Timing, however, is everything – and Jeffrey’s resolve is immediately tested when he meets Steve, the man of his dreams, while at the gym. The two are immediately attracted to one another, but Jeffrey is determined NOT to hop in bed with the guy – despite Steve’s valiant efforts otherwise.
Jeffrey eventually agrees to a date, but panics when Steve reveals that he’s HIV-positive. Now, the normally cheerful Jeffrey is faced with a dilemma: Should he let his fears crush him? Or, knowing the risks, should he take a chance at a rich, full life?
Since Rudnick’s story IS a comedy, its conclusion is fairly obvious. Getting there, though, is a wild ride – thanks to a script that sometimes seems more like a series of unconnected skits than a traditional, linear play. (Jeffrey is gay bashed, for example, but it’s never referenced again.)
Yet in the hands of director Bailey, all the various disjointed parts become a very funny and entertaining whole – thanks to a troupe of actors who seem to be having blast throughout the entire performance.
Richard Payton is an effective storyteller as the show’s narrator and lead character. His expressive face is especially well-utilized. And Dan Morrison is believable as the butch bartender, Steve.

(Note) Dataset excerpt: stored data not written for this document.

Calculated properties

Crystal & Space group & System & Theory & Remark & Result \\
\hline
orthorhombic NbWSi$_{4}$ & Amm2, no. 38 & +1.5% (010) biaxial strain & PET-OMat-S (machine-learned potential) & - & strain energy 5.674 meV/atom; direction-averaged in-plane stress σ$_{ip}$ (positive for tension) 4.135 GPa \\
TlI (thallium(I) iodide) & - & two-dimensional (2D) nanosheet, under an in-plane biaxial strain of +3% & DFT (PBE) & - & strain energy 8.333 meV/atom; mean in-plane stress (σ$_{xx}$ + σ$_{yy}$)/2 (negative in compression) 0.632 N/m \\
monoclinic Li$_{2}$GaAlO$_{4}$ & C2/m, no. 12 & +2% (001) biaxial strain, out-of-plane dimension fixed & PBE+D3 & - & strain energy 6.369 meV/atom; direction-averaged in-plane stress σ$_{ip}$ (positive for tension) 5.689 GPa \\
zinc-blende ZnS & F-43m, no. 216 & -1.6% [110] uniaxial strain & DFT (PBE) & - & strain energy 1.481 meV/atom; longitudinal stress in uniaxial tension (+) or compression (−) -1.452 GPa \\
orthorhombic perovskite BTO & - & +1% [010] uniaxial strain & DFT (PBE) & - & strain energy 0.526 meV/atom; longitudinal stress in uniaxial tension (+) or compression (−) 1.524 GPa \\
CuAu-ordered GaAlN2 & P-4m2 & +4.5% shear strain between [110] and [001] & SevenNet-0 (machine-learned potential) & - & strain energy 10.04 meV/atom; σ$_{shear}$ 6.407 GPa \\
Mg3CdZn4O8 & Pm & -1.5% biaxial strain in the (001) plane & MACE-MPA-0+D3(BJ) (machine-learned potential) & - & strain energy 3.407 meV/atom; direction-averaged in-plane stress σ$_{ip}$ (positive for tension) -2.974 GPa \\
stannite Cu2HgSiTe4 & I-42m & -1.2% biaxial strain in the (001) plane & DFT (PBEsol) & - & strain energy 1.621 meV/atom; direction-averaged in-plane stress σ$_{ip}$ (positive for tension) -0.767 GPa \\
hexagonal LaRu$_{3}$Si$_{2}$ & P6/mmm, no. 191 & -2.4% (0001) biaxial strain, out-of-plane dimension fixed & MACE-MPA-0 (machine-learned potential) & - & strain energy 21.90 meV/atom; direction-averaged in-plane stress σ$_{ip}$ (positive for tension) -9.127 GPa \\
orthorhombic Cd$_{4}$S$_{3}$Se & Pmm2, no. 25 & -0.8% (001) biaxial strain & DFT (PBEsol) & - & strain energy 0.590 meV/atom; direction-averaged in-plane stress σ$_{ip}$ (positive for tension) -0.382 GPa \\
orthorhombic WMo$_{3}$Te$_{8}$ & Pmm2, no. 25 & +1% (010) biaxial strain & rVV10 & - & strain energy 2.213 meV/atom; direction-averaged in-plane stress σ$_{ip}$ (positive for tension) 1.320 GPa \\
rhombohedral B$_{2}$NP & R3m, no. 160 & -1.5% (0001) biaxial strain & GFN1-xTB (tight binding) & - & strain energy 6.190 meV/atom; direction-averaged in-plane stress σ$_{ip}$ (positive for tension) -7.629 GPa \\
scheelite-type SrMoO4 & I41/a & +3% uniaxial strain along [001], other dimensions held & DFT (PBE) & - & strain energy 3.256 meV/atom; longitudinal stress in uniaxial tension (+) or compression (−) 2.520 GPa \\
orthorhombic CaPbTi$_{2}$O$_{6}$ & Pmm2, no. 25 & -1.5% [010] uniaxial strain & DFT-LDA & doubtful: it includes the strain energy of another functional's geometry & strain energy 0.782 meV/atom \\
nitratine (NaNO3) & R-3c & +2.4% biaxial strain in the (0001) plane, other dimensions held & DFT (PBEsol) & - & strain energy 2.465 meV/atom; direction-averaged in-plane stress σ$_{ip}$ (positive for tension) 1.786 GPa \\
rhombohedral InGa$_{3}$P$_{4}$ & R3m, no. 160 & +2.4% (11-20) biaxial strain & PET-OMAD-S (machine-learned potential) & - & strain energy 11.38 meV/atom; direction-averaged in-plane stress σ$_{ip}$ (positive for tension) 3.487 GPa \\
hexagonal GaS (gallium(II) sulfide) & P-6m2, no. 187 & +3% (0001) biaxial strain & DFT-LDA & - & strain energy 15.34 meV/atom; direction-averaged in-plane stress σ$_{ip}$ (positive for tension) 3.924 GPa \\
cubic LiHgP & F-43m, no. 216 & +3% (111) biaxial strain & DFT (PBE) & - & strain energy 11.11 meV/atom; direction-averaged in-plane stress σ$_{ip}$ (positive for tension) 2.911 GPa \\
cubic dititanium carbide & - & -1% (001) biaxial strain & SevenNet-0 (machine-learned potential) & - & strain energy 1.460 meV/atom; direction-averaged in-plane stress σ$_{ip}$ (positive for tension) -1.769 GPa \\
rhombohedral FeMg$_{3}$S$_{8}$ & R-3, no. 148 & -4.5% (11-20) biaxial strain, out-of-plane dimension fixed & DFT (PBEsol) & - & strain energy 49.62 meV/atom; direction-averaged in-plane stress σ$_{ip}$ (positive for tension) -11.48 GPa \\
trigonal MgZn$_{3}$O$_{4}$ & P3m1, no. 156 & -3% uniaxial deformation along [0001], cell otherwise fixed & DFT (PBEsol) & - & strain energy 6.814 meV/atom; longitudinal stress in uniaxial tension (+) or compression (−) -5.740 GPa \\
magnesium nickel iron oxide MgNiFe4O8 & R3m & shear strain of +3.38% between the [11-20] and [0001] directions & PET-OMat-S (machine-learned potential) & - & strain energy 2.154 meV/atom; σ$_{shear}$ 1.873 GPa \\
trigonal Ge$_{5}$Si$_{3}$ & P3m1, no. 156 & +1.2% [1-100] uniaxial strain & DFT (PBEsol) & - & strain energy 1.374 meV/atom; longitudinal stress in uniaxial tension (+) or compression (−) 1.693 GPa \\
monoclinic GeSi$_{7}$ & C2/m, no. 12 & -0.75% (010) biaxial strain & DFT (PBEsol) & - & strain energy 1.460 meV/atom; direction-averaged in-plane stress σ$_{ip}$ (positive for tension) -1.520 GPa \\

However, it’s the fine support that especially stands out in Bailey’s production, as each of the other six actors has multiple moments to shine. Tony Gross is especially memorable as the Technicolor transsexual lesbian attending her first pride parade. So, too, is Joe Plambeck’s randy priest. The always-beaming John Prakapas provides the show’s eye candy as the delightfully furry Darius, a cute dancer in “Cats,” while Melissa Beckwith plays all the female roles with gusto.